Decided On August 29, 1927
Balkisandas Appellant
V/S
JAINARAIN Respondents

JUDGEMENT

(1.) THE applicant was the defendant in a Sm. C.C, suit. On the date fixed for hearing he did not appear. There was a report made by the process-server that his agent had refused to accept the summons and that a copy of the summons had then been duly affixed to the applicant's house. It was held that he was duly served and the case proceeded ex parte. The applicant, when he learnt that an ex-parte decree had been passed, against him, applied to the trial Court and produced his agent who deposed that the summons had not been offered to him. The learned Judge disbelieved the evidence of the agent and remarked that the applicant should have called the process-server. The Judge refused to set aside the ex-parte decree and the applicant applies in revision to this Court.

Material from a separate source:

without Cr on BN, which was 2.2 eV too low. Three more were stopped unfinished.", "properties": {"electron barrier": {"bar": "missed, with an error in a change of substrate of 0.63 eV, against a bar of 0.40 and 1.31 for predicting no change", "least_change_taken_as_resolved": "0.65 eV"}, "hole barrier": {"bar": "missed, with an error in a change of substrate of 0.80 eV, against a bar of 0.40 and 1.71 for predicting no change", "least_change_taken_as_resolved": "0.8 eV"}}, "failed": {"a barrier's change between two metals on one substrate": "an error of 0.44 eV, against a bar of 0.40 and 0.38 for predicting no change", "work of separation": "an error in a change of 1.04 J/m², against a bar of 0.45 and 0.54 for predicting no change"}}, "known_limit": "Against measurements of liquid metals on crystals with a gap, this method's works of separation did worse than predicting no change. They are those of ideal, clean faces, and can be many times the measured ones, above all on diamond, SiC and nitrides.", "warnings": ["Nothing tests how far the two crystals would react in time, or whether this interface could be grown. Other faces, endings or oxygen contents can give very different values."], "caution": "Some of these results are doubtful; see the notes after them.", "substrate": {"formula": "ZrSiO4", "space_group": "I4_1/amd", "lattice_lengths_A": [6.605, 6.605, 5.99], "face": "(110)", "cells_in_the_ending": 1, "outer_planes_before_relaxing": "O₂, ZrSi at 0.9 Å, O₂ at 1.7 Å, O₂ at 2.3 Å", "on_the_relaxed_bare_face": "each element's outermost atom lies at a depth of 0.0 Å for O, 0.8 Å for Si and 1.0 Å for Zr", "hse06_gap_eV": 6.49, "r2scan_rvv10_gap_without_spin_orbit_coupling_eV": 5.27, "spin_orbit_coupling_included": true, "bare_ionisation_energy_eV": 9.27, "bare_electron_affinity_eV": 2.78}, "film": {"formula": "LiTl", "space_group": "Pm-3m", "lattice_lengths_A": [3.43, 3.43, 3.43], "face": "(110)", "cells_in_the_ending": 1, "outer_planes_before_relaxing": "LiTl, LiTl at 2.4 Å", "on_the_relaxed_bare_face": "each element's outermost atom lies at a depth of 0.0 Å for Li and 0.1 Å for Tl", "note": "The lattice lengths are the unstrained crystal's, and the bare levels the strained film's.", "bare_work_function_eV": 3.64}, "fit": "5 cells of LiTl(110) on 3 of ZrSiO₄(110), with [1-1-1] along [001], in 83.9 Å² and 194 atoms; the film is strained by +4.1% and −3.1% in the plane and +0.7% along its normal", "values": {"electron_barrier_eV": 1.53, "hole_barrier_eV": 4.96, "work_of_separation_J_per_m2": 1.21, "shortest_distance_across_A": 1.77, "interface_dipole_eV": -0.66}, "standard_errors": {}, "definitions": {"electron_barrier_eV": "The substrate's conduction edge less the Fermi level.", "hole_barrier_eV": "The Fermi level less the substrate's valence edge.", "work_of_separation_J_per_m2": "The energy to part the interface into two relaxed slabs, with the film still strained.", "shortest_distance_across_A": "The shortest distance between an atom of the substrate and one of the film.", "interface_dipole_eV": "How far joining raises the film's levels against the substrate's, from where a common vacuum level puts them."}, "search": ["the learned potential PET-MAD, with D3's dispersion, relaxed 32 placings, and has a work of separation of 1.44 J/m² for this one", "ZrSiO₄ ends, before relaxing and in one cell of its face, in O₂, ZrSi at 0.9 Å, O₂ at 1.7 Å, O₂ at 2.3 Å", "LiTl ends, before relaxing and in one cell of its face, in LiTl, LiTl at 2.4 Å"], "other_endings": [], "bonding": "shortest distance across 1.77 Å (Li–O, the film's atom first); contacts within 1.17 times their covalent radii and 0.7 Å of both atoms' shortest: Li–O 9.5 per nm² at 1.77–1.99 Å, Li–Si 1.2 per nm² at 2.58 Å, Tl–Zr 4.8 per nm² at 3.16–3.31 Å", "structure": {"cell_A": [[3.233, 5.042, 0.0], [-13.412, 5.042, 0.0], [0.0, 0.0, 43.2]], "symbols": "O O Zr Si O O O O Zr Si O O O O Zr Si O O O O Zr Si O O O O Zr Si O O O O Zr Si O O O O Zr Si O O O O Zr Si O O O O Zr Si O O O O Zr Si O O O O Zr Si O O O O Zr Si O O O O Zr Si O O O O Zr Si O O O O Zr Si O O O O Zr Si O O O O Zr Si O O O O Zr Si O O O O Zr Si O O O O Zr Si O O O O Zr Si O O O O Zr Si O O O O Zr Si O O O O Zr Si O O Li Tl Li Tl Li Tl Li Tl Li Tl Li Tl Li Tl Li Tl Li Tl Li Tl Li Tl Li Tl Li Tl Li Tl Li Tl Li Tl Li Tl Li Tl Li Tl Li Tl Li Tl Li Tl Li Tl Li Tl Li Tl", "substrate_atoms": 144, "positions_from_the_learned_potential_A": [[-3.67, 6.14, 6.73], [-8.81, 8.98, 6.71], [-10.64, 5.04, 7.76], [-9.02, 7.56, 7.51], [-4.83, 7.28, 8.46], [-7.68, 7.86, 8.47], [-6.54, 5.46, 9.16], [-9.19, 4.63, 9.17], [-6.25, 7.56, 9.99], [-0.0, 0.0, 10.01], [-8.0, 6.4, 10.87], [-7.72, 3.68, 10.87], [-7.27, 8.72, 11.47], [-5.23, 6.41, 11.47], [-9.02, 7.56, 12.33], [-10.64, 5.04, 12.33], [-11.94, 4.6, 13.2], [-3.79, 5.48, 13.2], [-4.94, 8.0, 13.81], [-7.55, 7.12, 13.81], [-13.41, 5.04, 14.67], [-6.25, 7.56, 14.67], [-9.63, 3.89, 15.53], [-6.1, 6.2, 15.53], [-3.33, 6.2, 16.14], [-9.17, 8.93, 16.14], [-5.09, 5.04, 17.01], [-9.02, 7.56, 17.01], [-4.78, 7.12, 17.87], [-7.72, 8.0, 17.87], [-6.56, 5.48, 18.48], [-9.17, 4.6, 18.48], [-6.25, 7.56, 19.34], [-13.41, 5.04, 19.34], [-8.01, 6.4, 20.23], [-7.72, 3.69, 20.23], [-7.25, 8.71, 20.86], [-5.24, 6.42, 20.85], [-9.03, 7.56, 21.66], [-10.64, 5.04, 21.71], [-11.93, 4.58, 22.58], [-3.79, 5.5, 22.57], [-4.92, 8.03, 23.17], [-7.58, 7.13, 23.19], [-7.86, 5.06, 23.97], [-6.24, 7.58, 24.01], [-9.56, 3.87, 24.93], [-6.11, 6.24, 24.92], [-9.22, 6.14, 6.73], [-0.95, 3.94, 6.71], [0.46, 5.04, 7.76], [-1.16, 2.52, 7.51], [-10.37, 7.28, 8.46], [0.18, 2.82, 8.47], [-12.09, 5.46, 9.16], [1.9, 4.63, 9.17], [1.62, 2.52, 9.99], [-2.32, 5.04, 10.01], [-0.14, 1.36, 10.87], [-10.04, 8.72, 10.87], [0.6, 3.68, 11.47], [-10.78, 6.41, 11.47], [-1.16, 2.52, 12.33], [0.46, 5.04, 12.33], [-0.85, 4.6, 13.2], [-9.33, 5.48, 13.2], [-10.49, 8.0, 13.81], [0.31, 2.08, 13.81], [-2.32, 5.04, 14.67], [1.62, 2.52, 14.67], [1.47, 3.89, 15.53], [-11.65, 6.2, 15.53], [-8.88, 6.2, 16.14], [-1.3, 3.89, 16.14], [-10.64, 5.04, 17.01], [-1.16, 2.52, 17.01], [-10.33, 7.12, 17.87], [0.15, 2.96, 17.87], [-12.11, 5.48, 18.48], [1.93, 4.6, 18.48], [1.62, 2.52, 19.34], [-2.32, 5.04, 19.34], [-0.14, 1.35, 20.24], [-10.03, 8.72, 20.23], [0.62, 3.66, 20.86], [-10.79, 6.41, 20.86], [-1.16, 2.52, 21.67], [0.46, 5.03, 21.71], [-0.84, 4.59, 22.57], [-9.37, 5.49, 22.61], [-10.48, 7.99, 23.2], [0.27, 2.06, 23.21], [-10.18, 10.05, 23.98], [-11.81, 7.53, 24.05], [1.5, 3.84, 24.95], [-11.69, 6.15, 24.88], [-1.35, 1.09, 6.73], [-6.5, 3.94, 6.71], [-5.09, 5.04, 7.76], [-3.47, 7.56, 7.51], [-2.51, 2.24, 8.46], [-5.36, 2.82, 8.47], [-0.99, 5.46, 9.16], [-3.65, 4.63, 9.17], [-3.93, 2.52, 9.99], [-7.87, 5.04, 10.01], [-2.45, 6.4, 10.87], [-2.18, 3.68, 10.87], [-4.95, 3.68, 11.47], [-2.91, 1.36, 11.47], [-3.47, 7.56, 12.33], [-5.09, 5.04, 12.33], [-6.39, 4.6, 13.2], [1.76, 5.48, 13.2], [-2.63, 2.96, 13.81], [-5.24, 2.08, 13.81], [-7.86, 5.04, 14.67], [-3.93, 2.52, 14.67], [-4.08, 3.89, 15.53], [-0.55, 6.2, 15.53], [-1.01, 1.15, 16.14], [-6.85, 3.89, 16.14], [0.46, 5.04, 17.01], [-6.71, 2.52, 17.01], [-2.46, 2.08, 17.87], [-5.4, 2.96, 17.87], [-1.01, 5.48, 18.48], [-3.62, 4.6, 18.48], [-3.93, 2.52, 19.34], [-7.86, 5.04, 19.34], [-2.46, 6.4, 20.22], [-2.17, 3.68, 20.23], [-4.95, 3.68, 20.85], [-2.91, 1.36, 20.85], [-6.7, 2.52, 21.66], [-5.09, 5.05, 21.7], [-6.37, 4.62, 22.6], [1.74, 5.47, 22.61], [-2.6, 2.95, 23.17], [-5.28, 2.12, 23.18], [-2.31, 5.05, 23.97], [-3.94, 2.54, 24.03], [-4.01, 3.93, 24.84], [-0.62, 6.18, 24.83], [-10.42, 5.22, 36.49], [-7.42, 4.72, 36.39], [-8.11, 6.23, 33.92], [-9.73, 3.71, 34.09], [-10.43, 5.23, 31.59], [-7.42, 4.72, 31.59], [-8.35, 6.17, 29.31], [-6.8, 8.66, 29.01], [-10.6, 5.07, 25.91], [-7.64, 4.68, 27.12], [-5.8, 7.24, 36.49], [-2.8, 6.74, 36.39], [-6.72, 3.21, 33.92], [-5.11, 5.73, 34.09], [-5.81, 7.25, 31.59], [-2.8, 6.74, 31.59], [-6.88, 3.1, 29.27], [-5.23, 5.66, 28.99], [-6.07, 7.4, 26.51], [-2.95, 6.69, 26.78], [-4.41, 4.21, 36.49], [-1.41, 3.71, 36.39], [-2.1, 5.23, 33.92], [-3.72, 2.7, 34.09], [-4.42, 4.22, 31.59], [-1.41, 3.72, 31.59], [-2.32, 5.13, 29.27], [-3.93, 2.6, 28.77], [-5.12, 4.92, 25.81], [-1.66, 3.55, 26.78], [-3.02, 1.19, 36.49], [-0.02, 0.68, 36.39], [-0.71, 2.2, 33.92], [0.9, 4.72, 34.09], [-3.03, 1.2, 31.59], [-0.02, 0.69, 31.59], [-0.93, 2.16, 29.29], [0.62, 4.67, 29.0], [0.55, 5.25, 25.78], [-0.17, 0.64, 27.08], [1.6, 3.2, 36.49], [-8.81, 7.74, 36.39], [-9.5, 9.26, 33.92], [-11.12, 6.74, 34.09], [1.59, 3.21, 31.59], [-8.81, 7.75, 31.59], [-9.75, 9.11, 29.27], [-11.25, 6.6, 29.04], [1.61, 3.05, 26.67], [-8.99, 7.62, 26.73]], "relaxed_positions_A": [[-3.67, 6.14, 6.73], [-8.81, 8.98, 6.71], [-10.64, 5.04, 7.76], [-9.02, 7.56, 7.51], [-4.83, 7.28, 8.46], [-7.68, 7.86, 8.47], [-6.54, 5.46, 9.16], [-9.19, 4.63, 9.17], [-6.25, 7.56, 9.99], [-0.0, 0.0, 10.01], [-8.0, 6.4, 10.87], [-7.72, 3.68, 10.87], [-7.27, 8.72, 11.47], [-5.23, 6.41, 11.47], [-9.02, 7.56, 12.33], [-10.64, 5.04, 12.33], [-11.94, 4.6, 13.2], [-3.79, 5.48, 13.2], [-4.94, 8.0, 13.81], [-7.55, 7.12, 13.81], [-13.41, 5.04, 14.67], [-6.25, 7.56, 14.67], [-9.63, 3.89, 15.53], [-6.1, 6.2, 15.53], [-3.33, 6.2, 16.14], [-9.17, 8.93, 16.14], [-5.09, 5.04, 17.01], [-9.02, 7.56, 17.01], [-4.78, 7.12, 17.87], [-7.72, 8.0, 17.87], [-6.56, 5.48, 18.48], [-9.17, 4.6, 18.48], [-6.25, 7.56, 19.34], [-13.41, 5.04, 19.34], [-8.02, 6.41, 20.2], [-7.72, 3.68, 20.2], [-7.25, 8.72, 20.82], [-5.25, 6.41, 20.82], [-9.03, 7.56, 21.67], [-10.64, 5.04, 21.69], [-11.94, 4.57, 22.54], [-3.78, 5.51, 22.53], [-4.93, 8.02, 23.14], [-7.57, 7.13, 23.15], [-7.86, 5.06, 23.98], [-6.25, 7.59, 24.0], [-9.58, 3.9, 24.88], [-6.13, 6.24, 24.9], [-9.22, 6.14, 6.73], [-0.95, 3.94, 6.71], [0.46, 5.04, 7.76], [-1.16, 2.52, 7.51], [-10.37, 7.28, 8.46], [0.18, 2.82, 8.47], [-12.09, 5.46, 9.16], [1.9, 4.63, 9.17], [1.62, 2.52, 9.99], [-2.32, 5.04, 10.01], [-0.14, 1.36, 10.87], [-10.04, 8.72, 10.87], [0.6, 3.68, 11.47], [-10.78, 6.41, 11.47], [-1.16, 2.52, 12.33], [0.46, 5.04, 12.33], [-0.85, 4.6, 13.2], [-9.33, 5.48, 13.2], [-10.49, 8.0, 13.81], [0.31, 2.08, 13.81], [-2.32, 5.04, 14.67], [1.62, 2.52, 14.67], [1.47, 3.89, 15.53], [-11.65, 6.2, 15.53], [-8.88, 6.2, 16.14], [-1.3, 3.89, 16.14], [-10.64, 5.04, 17.01], [-1.16, 2.52, 17.01], [-10.33, 7.12, 17.87], [0.15, 2.96, 17.87], [-12.11, 5.48, 18.48], [1.93, 4.6, 18.48], [1.62, 2.52, 19.34], [-2.32, 5.04, 19.34], [-0.15, 1.36, 20.21], [-10.03, 8.71, 20.2], [0.62, 3.67, 20.82], [-10.79, 6.4, 20.82], [-1.17, 2.52, 21.69], [0.45, 5.04, 21.69], [-0.85, 4.59, 22.53], [-9.36, 5.5, 22.57], [-10.49, 7.99, 23.17], [0.28, 2.07, 23.17], [-10.19, 10.05, 23.98], [-11.8, 7.51, 24.03], [1.5, 3.82, 24.93], [-11.68, 6.11, 24.82], [-1.35, 1.09, 6.73], [-6.5, 3.94, 6.71], [-5.09, 5.04, 7.76], [-3.47, 7.56, 7.51], [-2.51, 2.24, 8.46], [-5.36, 2.82, 8.47], [-0.99, 5.46, 9.16], [-3.65, 4.63, 9.17], [-3.93, 2.52, 9.99], [-7.87, 5.04, 10.01], [-2.45, 6.4, 10.87], [-2.18, 3.68, 10.87], [-4.95, 3.68, 11.47], [-2.91, 1.36, 11.47], [-3.47, 7.56, 12.33], [-5.09, 5.04, 12.33], [-6.39, 4.6, 13.2], [1.76, 5.48, 13.2], [-2.63, 2.96, 13.81], [-5.24, 2.08, 13.81], [-7.86, 5.04, 14.67], [-3.93, 2.52, 14.67], [-4.08, 3.89, 15.53], [-0.55, 6.2, 15.53], [-1.01, 1.15, 16.14], [-6.85, 3.89, 16.14], [0.46, 5.04, 17.01], [-6.71, 2.52, 17.01], [-2.46, 2.08, 17.87], [-5.4, 2.96, 17.87], [-1.01, 5.48, 18.48], [-3.62, 4.6, 18.48], [-3.93, 2.52, 19.34], [-7.86, 5.04, 19.34], [-2.46, 6.41, 20.19], [-2.17, 3.67, 20.2], [-4.94, 3.69, 20.82], [-2.92, 1.36, 20.82], [-6.7, 2.52, 21.68], [-5.09, 5.05, 21.68], [-6.38, 4.61, 22.57], [1.74, 5.48, 22.58], [-2.6, 2.94, 23.15], [-5.27, 2.12, 23.14], [-2.32, 5.05, 23.99], [-3.94, 2.53, 24.02], [-4.03, 3.94, 24.81], [-0.62, 6.18, 24.82], [-10.19, 5.33, 36.48], [-7.18, 4.83, 36.39], [-7.88, 6.34, 33.91], [-9.49, 3.82, 34.09], [-10.2, 5.34, 31.59], [-7.19, 4.83, 31.59], [-8.27, 6.21, 29.3], [-6.71, 8.73, 29.03], [-10.61, 5.06, 25.94], [-7.6, 4.61, 27.1], [-5.57, 7.35, 36.48], [-2.56, 6.84, 36.39], [-6.49, 3.32, 33.91], [-4.87, 5.84, 34.09], [-5.57, 7.36, 31.59], [-2.57, 6.85, 31.59], [-6.9, 3.05, 29.3], [-5.25, 5.62, 29.02], [-6.13, 7.33, 26.57], [-2.97, 6.76, 26.75], [-4.18, 4.32, 36.48], [-1.17, 3.82, 36.39], [-1.87, 5.34, 33.91], [-3.48, 2.81, 34.09], [-4.18, 4.33, 31.59], [-1.18, 3.83, 31.59], [-2.29, 5.14, 29.21], [-3.92, 2.63, 28.81], [-5.09, 4.94, 25.83], [-1.62, 3.52, 26.78], [-2.79, 1.3, 36.48], [0.22, 0.79, 36.39], [-0.48, 2.31, 33.91], [1.14, 4.83, 34.09], [-2.79, 1.3, 31.59], [0.21, 0.8, 31.59], [-0.89, 2.21, 29.3], [0.7, 4.73, 29.04], [0.53, 5.24, 25.79], [-0.19, 0.72, 27.04], [1.83, 3.31, 36.48], [-8.57, 7.85, 36.39], [-9.27, 9.37, 33.91], [-10.88, 6.85, 34.09], [1.83, 3.32, 31.59], [-8.58, 7.86, 31.59], [-9.73, 9.12, 29.23], [-11.25, 6.6, 29.03], [1.64, 3.12, 26.71], [-9.0, 7.58, 26.81]], "largest_force_eV_per_A": 0.068}, "notes_on_the_results": {"warnings": ["The joined cell has rearranged, moving an atom of Li in LiTl by 1.4 Å, and another search could end elsewhere.", "In the joined cell, through much of the slab of LiTl, some distances between neighbours have changed by about 0.4 Å beyond any strain, so it may no longer have the structure that is named."]}, "run_times": ["structure search with the learned potential PET-MAD and D3 (194 atoms): 555 s on 16 vCPUs (AMD EPYC).", "r²SCAN+rVV10 potentials and edges of a bulk crystal in our DFT code (12 atoms): 5 s on 16 vCPUs (AMD EPYC).", "HSE06 band edges of a bulk crystal in our DFT code (12 atoms): 9 s on 16 vCPUs (AMD EPYC).", "r²SCAN+rVV10 relaxation of a slab in our DFT code, 3 runs (50 to 194 atoms): 80 to 992 s each on 16 vCPUs (Intel Xeon).", "r²SCAN+rVV10 single point of a slab in our DFT code, 3 runs (50 to 194 atoms): 23 to 227 s each on 16 vCPUs (AMD EPYC)."]}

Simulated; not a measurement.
{"title": "Electromigration: the electrons' wind on Al as it jumps into a vacancy of Al2Lu", "method": "Plane-wave PAW DFT, at 570 eV with a Fermi–Dirac smearing of 0.1 eV and no spin–orbit coupling, in a cell of 96 sites at the cold lattice. r²SCAN relaxed this named jump's ends, from shaken starts, and its path, by a nudged elastic band of five images that also tried three routes to the side, and searched its start and top for lower electronic states. Other routes through the crystal weren't searched here. On a spline through that band, and with no further relaxation, 9 images (half of them by symmetry) gave self-consistent Hamiltonians on 4×4×4 k-points, which the program projected on s, p and d orbitals on 2×2×2. The highest energy is that of a parabola through the top three. The wind is from our own script, and not from that program. It sets each Hamiltonian into the infinite crystal, solves for the scattered waves at the Fermi level (broadened by 0.06 eV) to all orders, fills them as a current would with one relaxation time for all, and sums their work on the atom and its yielding neighbours. Between images it interpolates the Hamiltonians by a cubic, and takes more points of that wherever the force peaks. PBEsol, RPBE and LAK take the same path, scaled to each one's own volume of the crystal, and start from the same spin state. This is a jump in the bulk, whereas atoms in a thin line mostly move along its boundaries and faces. LAK's energies aren't given.", "our tests": "From cells of 64 sites to ones of 108 or 125, r²SCAN's K changed by 1 to 11% for the own atoms of Al, Cu and Mo, by 9 µΩ·cm (over half of a value near zero) for Rh's, and by 40% for Ni in NiAl. From about 100 sites to twice as many, it changed by 7% for that jump and by 4% for one of Al in CuAl2. Twice as many images changed it by 2% or less for Mn in Cu and Nb in Al3Nb, by 3 and 12 µΩ·cm (17% and nearly all, of values near zero) for Ir in IrAl and Rh in RhSi, and by 6 to 48% for Co in Cu, Rh, Ir, W and Co2Si, whose electronic state seems to switch on the way. A band of 11 images changed it by at most 5% in five crooked jumps, and twice the broadening raised Mo's by 11%. On unrelaxed jumps in PBEsol, a rough second route through the program's own linear response gave the force at the top within about 15% in Cu and Al and 35% in Mo. The single relaxation time is untested, and matters most where electrons and holes nearly cancel.", "lab check": "This method missed its lab check. Against 14 firmly measured effective charges times resistivities, nearly all in noble or simple metals, the main method had the wrong sign in 1 (sodium, whose cold cell distorted), and erred by a factor of 1.7 on average, with a wrong sign counted as tenfold. Against 14 less certain ones it had the wrong sign in 4, and the factor was 3.3. In transition metals its sign was wrong in 3 of 4. Most measurements include the direct force, and laboratories differ severalfold. We found none for Ru, Mo, Rh, Ir, W or a compound.", "host": {"formula": "Al2Lu", "structure": "C15", "space group": "Fd-3m (227)", "a, b and c in r²SCAN, Å": [7.704, 7.704, 7.704]}, "jump": {"sites": "from the Al site to another", "length, Å": 2.72, "in units of a, b and c": [0.25, 0.0, 0.25], "its path, in r²SCAN": "With its copies this jump leads through the whole crystal."}, "result": {"about": "K is the current's work over the whole jump, divided by the jump's length, the charge e and the current density. It's negative where the atom is pushed along the electrons' flow, towards the anode, and K over the metal's resistivity is the wind's part of this jump's effective charge Z*. The field's direct force isn't in it. An element's measured Z* combines all the jumps that carry it through the crystal, and a solute's also has the flow of vacancies around it.", "the wind's coefficient K, in µΩ·cm, for a current along the jump": {"r²SCAN": -194, "PBEsol": -179, "RPBE": -183, "LAK": -207}, "K with the Fermi level 0.05 eV lower and higher, in r²SCAN": [-200, -188], "direction": "As calculated, with the current along the jump, the wind pushes it along the electrons' flow in each method, and their range is 15% of their mean. K's real sign may be the opposite, since this method often had the wrong sign against the few, uncertain measurements in transition metals.", "the size of its mean force at 10 MA/cm², in r²SCAN, eV/µm": 0.19, "the highest energy over the start, with no current, eV": {"r²SCAN": 0.84, "PBEsol": 0.69, "RPBE": 0.69}, "rates": {"about": "The common logarithm of (kT/h) exp(−E/kT), per second, for this jump once the vacancy is there, with the highest energy as E. The prefactor is assumed, so it may be a power of ten or two off. In our tests, larger cells changed such barriers by up to 7%, or by up to about 2.5 powers of ten at 105 °C.", "105 °C": {"r²SCAN": 1.7, "PBEsol": 3.7, "RPBE": 3.7}, "400 °C": {"r²SCAN": 6.9, "PBEsol": 8.0, "RPBE": 8.0}}}, "along the path, in r²SCAN": {"the atom's progress along the jump at each image, Å": [0.07, 0.36, 0.68, 1.02, 1.36, 1.71, 2.05, 2.37, 2.66], "energy at each image, eV": [0.0, 0.14, 0.44, 0.73, 0.84, 0.73, 0.44, 0.14, 0.0], "K in each stretch between images, µΩ·cm": [-128, -151, -229, -294, -294, -229, -151, -128], "its nearest atoms in r²SCAN, Å": {"at the start": ["1 Al at 2.68", "1 Al at 2.69", "2 Al at 2.75", "1 Al at 2.76", "1 Lu at 3.18", "2 Lu at 3.19", "2 Lu at 3.22"], "at the top": ["2 Al at 2.59", "1 Lu at 2.81", "2 Lu at 2.94"]}, "the whole defect's resistivity, µΩ·cm per at.%": {"by our script, with Ziman's formula, along the jump": {"at the start": 27.7, "at the middle image": 36.3}, "at the start, as a mean over directions": {"by that formula": 26.5, "by the program's own solver, in r²SCAN": 24.5}}}, "series": ["The electrons' wind on the host atoms in conductors for wiring"], "structures, in r²SCAN": {"crystal": {"primitive vectors, Å": [[0.0, 3.8518, 3.8518], [3.8518, 0.0, 3.8518], [3.8518, 3.8518, 0.0]], "atoms, Å": ["Lu 3.8518 3.8518 3.8518", "Lu 5.7778 5.7778 5.7778", "Al 0.963 0.963 0.963", "Al 2.8889 0.963 2.8889", "Al 2.8889 2.8889 0.963", "Al 0.963 2.8889 2.8889"], "supercell, in primitive vectors": [[1, 1, 1], [-1, 3, -1], [-1, -1, 3]]}, "the jump's two sites, Å": [[0.963, 0.963, 0.963], [2.8889, 0.963, 2.8889]], "the atom and its nearest at the start, from its first site": ["Al 0.048 -0.021 0.049", "Al 0.047 1.878 1.946", "Al 1.947 1.877 0.05", "Al -1.922 -1.934 0.003", "Al 0.002 -1.935 -1.922", "Al -1.903 0.005 -1.902", "Lu 0.952 -2.929 0.95", "Lu -1.001 -0.977 2.905", "Lu 2.903 -0.978 -1.001", "Lu -2.874 0.954 0.97", "Lu 0.973 0.953 -2.872", "Lu -0.962 2.888 -0.962", "Al 1.906 -1.88 3.804", "Al 3.807 -1.881 1.908", "Al -1.903 3.828 1.92", "Al 1.92 3.827 -1.902", "Al -1.928 -3.856 1.927", "Al 1.927 -3.855 -1.926", "Al -1.923 1.924 3.86", "Al 3.86 1.923 -1.921"], "the atom and its nearest at the top, from its first site": ["Al 0.962 -0.272 0.965", "Al 0.008 1.943 1.918", "Al 1.917 1.942 0.009", "Lu 0.964 -3.078 0.962", "Lu -1.048 -1.012 2.974", "Lu 2.972 -1.011 -1.047", "Al 1.863 -1.884 3.757", "Al -1.832 -1.886 0.062", "Al 0.061 -1.885 -1.833", "Al 3.759 -1.886 1.865", "Al 3.795 0.013 3.795", "Al -1.869 0.014 -1.868", "Lu 0.942 0.969 4.818", "Lu -2.892 0.969 0.985", "Lu 4.819 0.969 0.941", "Lu 0.985 0.969 -2.893", "Lu 2.899 2.93 2.901", "Lu -0.975 2.93 -0.975", "Al -1.933 1.922 3.859", "Al 3.858 1.922 -1.933"]}, "run_times": ["r²SCAN relaxation of the perfect crystal (6 atoms): 14 s on 8 vCPUs (AMD EPYC).", "r²SCAN relaxations and nudged elastic band in the DFT code (95 atoms): 6,908 s on 16 vCPUs (AMD EPYC 9755).", "r²SCAN single points along a jump, with their models in local orbitals, in the DFT code (95 atoms): 1,355 s on 16 vCPUs (AMD EPYC).", "PBEsol stresses of the perfect crystal, for its volume, in the DFT code (6 atoms): 21 s on 8 vCPUs (AMD EPYC).", "PBEsol single points along a jump, with their models in local orbitals, in the DFT code (95 atoms): 1,518 s on 16 vCPUs (Intel Xeon).", "RPBE stresses of the perfect crystal, for its volume, in the DFT code (6 atoms): 22 s on 8 vCPUs (AMD EPYC).", "RPBE single points along a jump, with their models in local orbitals, in the DFT code (95 atoms): 1,624 s on 16 vCPUs (AMD EPYC).", "LAK stresses of the perfect crystal, for its volume, in the DFT code (6 atoms): 20 s on 8 vCPUs (Intel Xeon).", "LAK single points along a jump, with their models in local orbitals, in the DFT code (95 atoms): 1,655 s on 16 vCPUs (AMD EPYC).", "r²SCAN residual resistivity in the DFT code (95 atoms): 257 s on 16 vCPUs (AMD EPYC)."]}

(2.) IT is first urged that the non-applicants ought to have proved that the service was proper and should have called the process-server. Had the report of the process-server been entirely in accordance with law, it would have been for the applicant to prove that he had not been served; but there was a serious defect in the report of the process-server. Order 5, Rule 17, Civil P.C., lays down that the report shall contain the name and address of the persons, if any, in whose presence the copy was affixed. The applicant is a merchant of Khamgaon, and there must have been persons present at the time of; service. The report does not contain the name of any witness and is thus not framed in accordance with law. It does not in my opinion furnish prima facie proof of due service, and it was for the non-applicants to prove, by examining the process-server, that the applicant had been duly served. I direct that the question whether the ex-parte decree should be set aside should be reconsidered in the light of these remarks.